Package 'rankdifferencetest'

Title: Kornbrot's Rank Difference Test
Description: Implements Kornbrot's rank difference test as described in <doi:10.1111/j.2044-8317.1990.tb00939.x>. This method is a modified Wilcoxon signed-rank test which produces consistent and meaningful results for ordinal or monotonically-transformed data.
Authors: Brett Klamer [aut, cre]
Maintainer: Brett Klamer <[email protected]>
License: MIT + file LICENSE
Version: 2021.11.25.9000
Built: 2025-01-24 03:39:04 UTC
Source: https://bitbucket.org/bklamer/rankdifferencetest

Help Index


Coerce to a data frame

Description

Coerce's a rankdifferencetest object to a data frame.

Usage

## S3 method for class 'rankdifferencetest'
as.data.frame(x, ...)

## S3 method for class 'rankdifferencetest'
tidy(x, ...)

Arguments

x

A rankdifferencetest object.

...

Unused arguments.

Value

data.frame

Examples

#----------------------------------------------------------------------------
# as.data.frame() and tidy() examples
#----------------------------------------------------------------------------
library(rankdifferencetest)

# Use example data from Kornbrot (1990)
data <- kornbrot_table1

rdt(
  data = data,
  formula = placebo ~ drug,
  alternative = "two.sided",
  distribution = "asymptotic",
  zero.method = "wilcoxon",
  correct = FALSE,
  ci = TRUE
) |> as.data.frame()

rdt(
  data = data,
  formula = placebo ~ drug,
  alternative = "two.sided",
  distribution = "asymptotic",
  zero.method = "wilcoxon",
  correct = FALSE,
  ci = TRUE
) |> tidy()

Alertness example data

Description

An example dataset as seen in table 1 from Kornbrot (1990).
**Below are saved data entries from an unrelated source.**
compound  symmetry  case  method  remark  result
Ni9Pt7 (13-41) surface  No. 166  -  ML-r2SCAN+rVV10  -  E_surf 2.28 J m-2
interface of AlAs with ZnxCd1−xSe (x = 0.75) (substrate: GaAs0.8125Sb0.1875(001))  -  -  ML-HSE06+SOC  this method failed a lab check  Ec(Zn0.75Cd0.25Se) - Ec(AlAs) -0.40 eV
Cu3Ta on amorphous HfO2  -  -  ML-r2SCAN  a learned potential made the glass; this method failed a lab check  effective work function 3.92 eV
Mn3RhSi  P1  (011) surface  ML-r2SCAN  -  E_surf 1.72 J m-2
Sr3La3Ga3Cu2Ag3  C2/m  -  ML-r2SCAN  -  predicted band gap 0.00 eV
KIn3BSF11 (110) surface  No. 57  -  ML-r2SCAN+rVV10  -  ionization potential (IP) 7.05 eV
monoclinic Gd3BiO3(100) with a cubic C(100) overlayer, fit 2  -  -  ML-r2SCAN+rVV10 with HSE06 band edges  4f levels left out  Ev(C) - Ev(Gd3BiO3) -1.82 eV
CsSc2CuY4O16  No. 1  -  ML-HSE06  -  predicted band gap 2.48 eV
- Ca2Ga2O5 (Ima2), Ca and Ga on each other's sites, charge: 0: ML-DFT (r2SCAN) antisite pair formation energy (nearby sites) 2.55 eV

Values estimated by a neural network for materials that may not exist

Crystal  Symmetry  Theory  ρ [g/cm³]
Ti2RuAl3 intermetallic  P63/mmc  ML-DFT-r2SCAN  5.0
strontium silver arsenide SrAgAs  P-6m2  ML-r2SCAN+rVV10  6.0
CaAg16Cd7Ge8S32  Cm  ML-r2SCANh  4.7
zirconium manganese silicide Zr2Mn3Si4  Cmce  ML-DFT-r2SCAN  5.9
NaTiZn3Si  Fmmm  ML-r2SCAN+rVV10  4.8
LiSi2O3N  Pc  ML-DFT-HSE06  2.6
Li2SrGeTe4  I-42m  ML-HSE06+D3  5.1
C15H13NO4  P-42m  ML-r2SCAN+rVV10  1.5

| Compound | Space group | Theory | C66 [GPa] |
|---|---|---|---|
| IrSn6Zn | Amm2 | ML-r²SCAN | 35.0 |
| Sr2Zn3Si | Cm | ML-r²SCAN | 31.3 |
| CoO4Sb2 | P42/m | ML-r2SCAN+U | 38.0 |
| Ag2F8HfRa | I-42m | ML-r²SCAN | 13.6 |
| AgGaTe3Zn | Cm | ML-r2SCAN+rVV10 | 12.2 |
| Al8Au4Ca | I4/mmm | ML-r²SCAN | 53.8 |
| Ba2CaRu | Immm | ML-r2SCAN+rVV10 | 11.2 |
| Cu4Ge4Zr3 | Immm | ML-r²SCAN | 99.9 |
| MoAu4Pt4 | I4/mmm | ML-r²SCAN | 37.6 |
| FeTaTi2 | P4/mmm | ML-r²SCAN | 60.8 |
| CoCu2LaO7Sr2 | Ima2 | ML-r2SCAN+U | 53.3 |
| Ca3ZnCu2 | P4/mmm | ML-r²SCAN | 21.8 |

ML estimates for real and hypothetical materials (not first-principles results):

With ML-r2SCAN+rVV10 with HSE06 band edges, we obtain for the interface between cadmium(0001) and ZrO2-terminated barium zirconate (001) an electron barrier of 1.56 eV.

At the ML-r²SCAN level, Ca2Ag2Au (Immm) shows a cohesive energy Ec including the spin-orbit interaction of 3.18 eV/atom.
Neural-network predictions for real and hypothetical materials (not first-principles results)

Within ML-r²SCAN, Th3Sb3S2 [P-6m2] is found to have a bulk modulus B_0 of 88 GPa.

The time per problem was recorded for each subject under placebo and drug conditions for the purpose of measuring 'alertness'.

Usage

kornbrot_table1

Format

A data frame with 13 rows and 3 variables:

subject

Subject identifier

placebo

The time required to complete a task under the placebo condition

drug

The time required to complete a task under the drug condition

Details

The table 1 values appear to be rounded, thus results do not match exactly with further calculations in Kornbrot (1990).

Source

Kornbrot DE (1990). “The rank difference test: A new and meaningful alternative to the Wilcoxon signed ranks test for ordinal data.” British Journal of Mathematical and Statistical Psychology, 43(2), 241–264. ISSN 00071102, doi:10.1111/j.2044-8317.1990.tb00939.x.


Rank difference test

Description

Performs Kornbrot's rank difference test, which is a modified Wilcoxon signed-rank test that produces consistent and meaningful results for ordinal or monotonically transformed data.

Usage

rdt(
  data,
  formula,
  ci = FALSE,
  ci.level = 0.95,
  alternative = "two.sided",
  mu = 0,
  distribution = NULL,
  correct = TRUE,
  zero.method = "wilcoxon",
  tol.root = 1e-04
)

Arguments

data

A data frame.

formula

A formula of form:

y ~ x | block

Use when data is in tall format. y is the numeric outcome, x is the binary explanatory variable, and block is the subject/item-level variable. If x is a factor, the first level will be the reference value. e.g., levels(data$x) <- c("pre", "post") will result in the difference post - pre.

y ~ x

Use when data is in wide format. Differences are calculated as data$y - data$x.

ci

A scalar logical. Whether or not to calculate the pseudomedian and its confidence interval.

ci.level

A scalar numeric from (0, 1). The confidence level.

alternative

A string for the alternative hypothesis: "two.sided" (default), "greater", or "less".

mu

A scalar numeric from (-Inf, Inf). Under the null hypothesis, x or x - y is assumed to be symmetric around mu.

distribution

A string for the method used to calculate the p-value. If "exact", the exact Wilcoxon signed-rank distribution is used. If "asymptotic", the asymptotic normal approximation is used. The default (NULL) will automatically choose an appropriate method (distribution = "exact" when n < 50 or distribution = "asymptotic" otherwise).

correct

A scalar logical. Whether or not to apply a continuity correction for the normal approximation of the p-value.

zero.method

A string for the method used to handle values equal to zero: "wilcoxon" (default) or "pratt".

tol.root

A numeric scalar from (0, Inf). For stats::uniroot⁠(*, tol=tol.root)⁠ calls when ci = TRUE and distribution = "asymptotic".

Details

For paired data, the Wilcoxon signed-rank test results in subtraction of the paired values. However, this subtraction is not meaningful for ordinal scale variables. In addition, any monotone transformation of the data will result in different signed ranks, thus different p-values. However, ranking the original data allows for meaningful addition and subtraction of ranks and preserves ranks over monotonic transformation. Kornbrot developed the rank difference test for these reasons.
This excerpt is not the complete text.